*Work order*:
Check these three statements against the Black Star concert review below. For each, reply yes or no depending on whether it agrees with the review, and quote the words that decide it.
1. Talib Kweli wore a black fedora on stage.
2. J. Rocc primed the crowd for about an hour.
3. The duo performed all of "Mos Def & Talib Kweli Are Black Star".

*Excerpt*:
· · ·

Last Night: Black Star At House Of Blues
Photos by Marco Torres
Black Star feat. Mos Def & Talib Kweli House of Blues September 8, 2011
Mos Def knows how to make an exit. With the lights dimmed and the curtains dancing toward the middle, Mos Def stayed on stage and shimmied to the beat of Archie Bell & The Drells' "Tighten Up." The show had already ended and the room was now half empty, but Mos wasn't done partying.
His face beaming with smiles, his shoes imitating a scissors, Mos didn't look a man who, alongside Black Star partner Talib Kweli, had just breezed through 26 songs.
A couple hours earlier, House of Blues was teeming with fans horny for Black Star's intricate delight. Around 10:30 p.m., the curtains opened to reveal J. Rocc of the Beat Junkies on the wheels of steel, who did a brilliant job of priming the crowd for about 20 minutes.
With the crowd thoroughly warmed up and "Astronomy (8th Light)" blasting, Mos Def and Talib Kweli graced the stage looking like fashion polymaths. Mos was rockin' a white dress shirt, black tie, and civil rights era denim slacks; Kweli opted for a vest suit, a black tie and a black fedora.
Black Star thrilled the crowd with dense rhymes and stolid beats throughout, performing Mos Def & Talib Kweli Are Black Star in its entirety. These guys have a superior command of the English language and every rhyming technique in the book; they can rhyme about nothing and make it sound deep.
Designed for the hip-hop cognoscenti who still swear by Jansport, Black Star's debut is rich in substance. Thursday night, you could hear the duo hearkening to an era long gone, summoning a discipline familiar to few rappers, moving the crowd.

· · ·

*Data below*:
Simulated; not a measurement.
{"material": "amorphous As₄₈Si₁₀Te₄₂", "family": "chalcogenide glasses", "design": {"Ge": 0, "As": 48, "Sb": 0, "Si": 10, "Ga": 0, "chalcogens": {"Te": 100}}, "nominal_atomic_percent": {"As": 48, "Si": 10, "Te": 42.0}, "method": "One small cell of this glass, which a learned potential quenched from the melt. r²SCAN-D3 in the DFT code relaxed the atoms without spin, in a cell whose volume the potential had set, and HSE06 was run on the result. A gap lies between a cell's highest filled and lowest empty levels at Γ. The gap without tail states leaves about four orbitals per hundred atoms out of each band. The formation energy is from the elements' crystals, with no correction. The quench is many orders of magnitude faster than any real melt's, and the glass has no hydrogen or pores, so a deposited film may be denser or lighter. This composition may crystallise or unmix when it is really melted. In tests r²SCAN-D3 lowered the potential's resting cells by 20 to 75 meV/atom, so the potential's structures are approximate.", "check_against_measurements": "None of these values has been checked against measurements.", "atoms_in_the_cell": {"As": 38, "Si": 8, "Te": 33}, "shows_crystalline_order": false, "formation_energy_ev_per_atom": 0.098, "r2scan_gap_ev": 0.483, "r2scan_gap_without_tail_states_ev": 0.972, "hse06_gap_ev": 0.703, "hse06_gap_without_tail_states_ev": 1.279, "relaxation": {"converged": true, "steps": 18, "energy_change_ev": -2.795, "largest_force_left_ev_per_angstrom": 0.056}, "structure_from_the_learned_potential": {"cubic_cell_side_angstrom": 13.509, "positions_angstrom": {"As": [[7.493, 9.134, 1.888], [9.117, 1.267, 9.123], [10.755, 6.479, 10.298], [10.886, 11.372, 11.97], [10.589, 13.446, 7.644], [1.571, 3.045, 11.763], [5.755, 11.809, 2.983], [13.006, 6.753, 7.762], [1.118, 0.93, 10.513], [6.363, 5.699, 2.463], [8.401, 12.664, 0.649], [10.001, 8.079, 12.143], [2.286, 12.046, 2.049], [1.628, 9.683, 8.373], [11.233, 0.268, 11.597], [12.785, 7.38, 0.226], [7.815, 12.964, 10.265], [4.121, 6.736, 2.52], [6.283, 1.952, 4.292], [0.831, 8.487, 6.267], [0.543, 6.559, 10.296], [12.93, 3.104, 13.002], [2.603, 3.007, 2.225], [9.434, 11.101, 9.947], [6.184, 0.075, 1.188], [8.966, 6.066, 13.126], [0.841, 6.168, 1.692], [4.702, 12.244, 13.08], [11.26, 8.266, 8.688], [12.558, 0.7, 0.167], [12.782, 10.127, 10.955], [2.053, 3.611, 7.962], [4.233, 10.627, 1.408], [5.621, 0.771, 6.378], [11.471, 7.511, 2.329], [2.895, 0.258, 0.387], [2.916, 4.916, 3.809], [3.297, 11.058, 7.134]], "Si": [[9.938, 7.683, 6.837], [7.138, 7.1, 0.688], [0.448, 3.846, 1.501], [8.868, 0.409, 12.207], [0.953, 10.938, 12.389], [0.98, 13.273, 12.601], [9.276, 0.262, 5.699], [0.678, 4.24, 9.868]], "Te": [[12.702, 10.212, 5.06], [0.532, 9.615, 0.967], [7.86, 9.269, 11.127], [10.038, 9.615, 1.635], [3.738, 13.138, 4.051], [1.276, 1.714, 4.127], [4.173, 3.083, 9.48], [8.706, 2.718, 5.18], [4.959, 4.028, 5.258], [2.934, 6.01, 7.254], [7.295, 7.627, 4.054], [8.062, 2.819, 12.265], [10.679, 12.877, 3.811], [7.297, 12.256, 6.256], [12.483, 3.212, 3.445], [7.129, 2.52, 7.891], [3.107, 6.805, 9.901], [11.835, 3.393, 9.354], [3.136, 10.44, 11.205], [9.972, 9.947, 5.7], [11.317, 5.946, 5.696], [3.338, 9.314, 5.184], [8.372, 5.484, 9.646], [13.383, 11.549, 8.856], [3.121, 6.056, 0.184], [5.285, 10.453, 8.689], [7.632, 6.852, 7.354], [5.767, 2.746, 0.25], [9.493, 1.124, 2.026], [5.504, 7.467, 12.349], [3.614, 0.406, 9.887], [10.123, 5.314, 1.861], [12.383, 1.787, 7.154]]}}, "structure_relaxed_by_dft": {"cubic_cell_side_angstrom": 13.509, "positions_angstrom": {"As": [[7.444, 9.663, 1.787], [9.108, 1.505, 9.207], [10.437, 6.447, 10.4], [10.779, 11.53, 11.785], [10.661, 0.135, 7.839], [1.761, 2.802, 11.895], [5.916, 12.102, 2.65], [13.047, 6.009, 7.922], [1.172, 0.766, 10.559], [6.286, 6.31, 2.795], [8.666, 12.908, 0.735], [9.816, 8.18, 12.06], [2.344, 11.93, 2.246], [1.375, 9.47, 8.34], [11.323, 0.432, 11.506], [12.588, 7.566, 0.59], [7.86, 13.15, 10.31], [3.842, 6.726, 2.606], [6.238, 1.592, 4.304], [0.608, 8.344, 6.226], [0.814, 6.362, 10.269], [13.033, 3.085, 12.973], [2.582, 3.04, 2.06], [9.394, 11.284, 9.77], [6.302, 0.092, 0.638], [8.616, 6.344, 13.221], [0.762, 6.24, 1.82], [4.401, 11.651, 12.902], [11.472, 7.779, 8.642], [12.569, 0.719, 0.152], [12.536, 10.149, 10.803], [2.441, 3.3, 8.073], [4.301, 10.478, 1.582], [5.796, 0.584, 6.546], [11.214, 7.755, 2.656], [2.948, 13.449, 0.371], [2.965, 4.725, 3.848], [3.09, 10.827, 7.113]], "Si": [[10.066, 7.461, 6.723], [6.954, 7.546, 0.835], [0.411, 3.956, 1.506], [9.017, 0.555, 12.2], [0.687, 10.878, 12.309], [0.958, 13.166, 12.644], [9.479, 0.117, 5.761], [1.156, 4.061, 9.981]], "Te": [[12.779, 10.178, 4.954], [0.196, 9.944, 1.103], [7.732, 9.526, 11.122], [10.025, 9.872, 1.617], [3.901, 13.165, 4.061], [1.173, 1.403, 3.577], [4.463, 2.794, 9.716], [8.761, 2.512, 5.057], [5.006, 3.741, 5.233], [3.06, 5.68, 7.163], [6.716, 8.574, 4.127], [7.885, 2.848, 12.195], [11.121, 13.068, 3.907], [7.489, 12.104, 6.394], [12.537, 3.262, 3.508], [7.23, 2.622, 7.678], [3.314, 6.867, 9.638], [12.166, 3.727, 9.229], [2.876, 10.28, 11.235], [10.053, 9.706, 5.492], [11.006, 5.538, 5.551], [2.908, 9.0, 5.131], [8.237, 5.522, 9.345], [13.218, 11.431, 8.622], [2.86, 6.229, 0.174], [5.289, 10.185, 8.245], [7.648, 7.485, 7.492], [6.777, 2.65, 1.251], [9.749, 1.384, 2.239], [5.432, 7.732, 12.454], [3.69, 0.098, 10.009], [10.001, 5.572, 1.815], [12.315, 2.036, 7.019]]}}, "run_times": ["a learned potential's quench at 0.5 K/ps in LAMMPS, 4 melts to a run, 4 runs (400 atoms): 5,954 to 6,341 s each on 4 vCPUs (AMD EPYC).", "a learned potential's quench of 6 small cells in LAMMPS (79 atoms): 211 s on 4 vCPUs (AMD EPYC).", "r²SCAN-D3 relaxation, 6 runs (79 to 80 atoms): 232 to 678 s each on 16 vCPUs (Intel Xeon).", "r²SCAN-D3 single point, 6 runs (79 to 80 atoms): 11 to 27 s each on 16 vCPUs (AMD EPYC, Intel Xeon).", "HSE06 single point, 6 runs (79 to 80 atoms): 32 to 94 s each on 16 vCPUs (AMD EPYC, Intel Xeon)."]}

· · ·

*Response to the task*:
1. Yes: "Kweli opted for a vest suit, a black tie and a black fedora"
2. No: "priming the crowd for about 20 minutes"
3. Yes: "performing Mos Def & Talib Kweli Are Black Star in its entirety"